# YOUR ASSIGNMENT
Could you please return each line of the data that has the word "moment"?

(Stored items)
*** Block opens ***
We ran HSE on TiMo(PO$_{4}$)$_{3}$ (R$\bar{3}$) and found that its calculated band gap is 1.6 eV.
When As2S5 (P21/c) is calculated with r²SCAN, the net magnetic moment is 0.0 μB/atom.
When La3BiO7 (Cmcm) is calculated with Boltzmann equation in r2SCAN, the share of the lattice thermal conductivity that is tunnelling between modes at 300 K by the Boltzmann equation in r2SCAN is 14.86 %, the ratio of the best direction's lattice thermal conductivity to the worst's at 300 K by the Boltzmann equation in r2SCAN is 1.69, the lattice thermal conductivity in its worst direction at 300 K by the Boltzmann equation in r2SCAN is 2.43 W/(m K), the mean width of the phonons, as a share of their frequency, at 300 K by the Boltzmann equation in r2SCAN is 4.53 % and the mean lattice thermal conductivity at 300 K by the Boltzmann equation in r2SCAN is 3.19 W/(m K).
When D019 Mg$_{3}$Sn is calculated with r²SCAN, the formation energy is -0.1 eV/atom.
We ran r²SCAN on Y6C3Te2 (C2/m) and found that its shear modulus is 48 GPa and its Young's modulus is 119 GPa.
We ran HSE on BaMn$_{2}$Sb$_{2}$ (I4/mmm) and found that its calculated band gap is 0.8 eV. Experimentally, it has a band gap of 0.41 eV (tetragonal ThCr2Si2-type, four-probe electrical resistivity).
When the (101) surface of BaInGeF (P4/nmm) is calculated with r²SCAN, the work function is 3.7 eV.
When Zn$_{3}$BeTe$_{4}$ (P$\bar{4}$3m) is calculated with phonons at Γ and the response to a field (r2SCAN+rVV10), the static permittivity, as AMSET was given it is 9.8 and the polar phonon's effective energy is 28 meV.
When Y$_{4}$Te$_{7}$ (P$\bar{4}$2m) is calculated with r2SCAN+rVV10, the shear modulus is 32 GPa and the Young's modulus is 82 GPa.
When CuRuO$_{4}$ (P2/c) is calculated with r²SCAN, the volume is 10 Å³/atom.
When the (11-20) surface of ScAlO3 (P63cm) is calculated with r²SCAN, the surface energy is 1.2 J/m2.
When TiFeAs (Pnma) is calculated with r²SCAN, the volume is 14 Å³/atom.
We ran r2SCAN+rVV10 on the (201) surface of Zr2Nb2C3 (C2/m) and found that its surface energy is 2.6 J/m2.
When ScAgAl$_{2}$ (P4/mmm) is calculated with r²SCAN, the density is 4.87 g/cm³, the energy above competing phases is 57 meV/atom, the cohesive energy is 3.87 eV/atom and the states at Fermi level is 0.42 per eV per atom.
When Zr$_{9}$Cr$_{4}$Fe (P6$_{3}$/mmc) is calculated with r²SCAN, the volume is 20 Å³/atom.
When LiRhAl$_{3}$ (Cmcm) is calculated with r2SCAN+rVV10, the density is 4.59 g/cm³, the energy above competing phases is 9 meV/atom, the cohesive energy is 4.33 eV/atom and the states at Fermi level is 0.23 per eV per atom.
When A-site-ordered spinel LiInCr$_{4}$S$_{8}$ is calculated with r²SCAN, the shear modulus is 35 GPa and the Young's modulus is 92 GPa.
When BaHgS$_{2}$ (Pmc2$_{1}$) is calculated with r2SCAN+rVV10, the shear modulus is 20 GPa and the Young's modulus is 51 GPa.
We ran r2SCAN+rVV10 on Bi$_{2}$In$_{3}$S$_{7}$ (Cmc2$_{1}$) and found that its shear modulus is 16 GPa and its Young's modulus is 44 GPa.
When Fe$_{2}$TiO$_{5}$ (C2/c) is calculated with r²SCAN, the volume is 10 Å³/atom. In the lab, it shows a volume of 10.43 Å³/atom (diffraction).
When Bi$_{14}$MoO$_{24}$ (P1) (gap: HSE06, wavelength: 589, thickness: 500) is calculated with r²SCAN, the calculated Kane energy of the transition across the least direct gap is 0.03 eV.
When Li4Co3Sn3Sb2O16 (Cm) is calculated with r2SCAN+rVV10, calibrated, the isomer shift of ¹²¹Sb is 7.20 mm/s.
When MgSb$_{2}$O$_{6}$ (P4$_{2}$/mnm) is calculated with r²SCAN, the lattice thermal conductivity in its best direction at 300 K by the Boltzmann equation in r2SCAN is 33.09 W/(m K).
We ran r²SCAN on MnCo$_{5}$Al$_{4}$ (P4/mmm) and found that its density is 6.65 g/cm³, its energy above competing phases is 16 meV/atom, its cohesive energy is 4.57 eV/atom and its states at Fermi level is 0.26 per eV per atom.
We ran r²SCAN on Zr$_{3}$WN$_{6}$ (I2$_{1}$3) and found that its net magnetic moment is 0.0 μB/atom.
When Sr5(PO4)3F (P63/m) is calculated with r²SCAN, the density-of-states mass of the electrons is 0.49 mₑ, the density-of-states mass of the holes is 13.12 mₑ, the electrons' least distance to the next band, among the states near their edge is 1.15 eV, the electron mass in the lightest direction is 0.49 mₑ, the electron mass in the heaviest direction is 0.50 mₑ and the distance from the electrons' edge to the other spin's is 0.00 eV.
When LiV$_{4}$O$_{10}$ (P1) is calculated with r2SCAN+U (remark: the magnetic order is undecided), the largest atomic moment is 0.66 μB, the magnetisation is 0.00 T and the lead of parallel spins over the best other order is -1 meV per magnetic atom.
We ran HSE on chalcopyrite LiGaTe$_{2}$ (I$\bar{4}$2d) and found that its calculated least direct gap is 2.56 eV and its calculated band gap with spin-orbit coupling is 2.21 eV. In the lab, it shows a band gap of 2.41 eV and a band gap of 2.31 eV (chalcopyrite).
When antifluorite Sr$_{2}$Si is calculated with HSE, the calculated least direct gap is 0.77 eV.
When BaMn$_{2}$Ge$_{2}$ (I4/mmm) is calculated with r²SCAN, the density is 5.94 g/cm³, the energy above competing phases is -61 meV/atom, the cohesive energy is 3.74 eV/atom and the states at Fermi level is 0.17 per eV per atom.
We ran GGA-PBEsol on YHf$_{3}$N$_{4}$ (R$\bar{3}$m) and found that its calculated band gap is 0.0 eV.
We ran Boltzmann equation in r2SCAN+rVV10 on InSiTe$_{3}$ (P$\bar{3}$1m) and found that its share of the lattice thermal conductivity that is tunnelling between modes at 300 K by the Boltzmann equation in r2SCAN is 5.27 %, its ratio of the best direction's lattice thermal conductivity to the worst's at 300 K by the Boltzmann equation in r2SCAN is 2.75, its lattice thermal conductivity in its worst direction at 300 K by the Boltzmann equation in r2SCAN is 0.90 W/(m K), its mean width of the phonons, as a share of their frequency, at 300 K by the Boltzmann equation in r2SCAN is 2.23 % and its mean lattice thermal conductivity in r2SCAN with dispersion forces at 300 K is 1.95 W/(m K). As measured, InSiTe3 (P-3) has a thermal conductivity of 0.75 W/(m K) (polycrystal, 95% dense, 295 K, laser flash).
*** Block closes ***
# RESPONSE AREA
When As2S5 (P21/c) is calculated with r²SCAN, the net magnetic moment is 0.0 μB/atom.
We ran r²SCAN on Zr$_{3}$WN$_{6}$ (I2$_{1}$3) and found that its net magnetic moment is 0.0 μB/atom.
When LiV$_{4}$O$_{10}$ (P1) is calculated with r2SCAN+U (remark: the magnetic order is undecided), the largest atomic moment is 0.66 μB, the magnetisation is 0.00 T and the lead of parallel spins over the best other order is -1 meV per magnetic atom.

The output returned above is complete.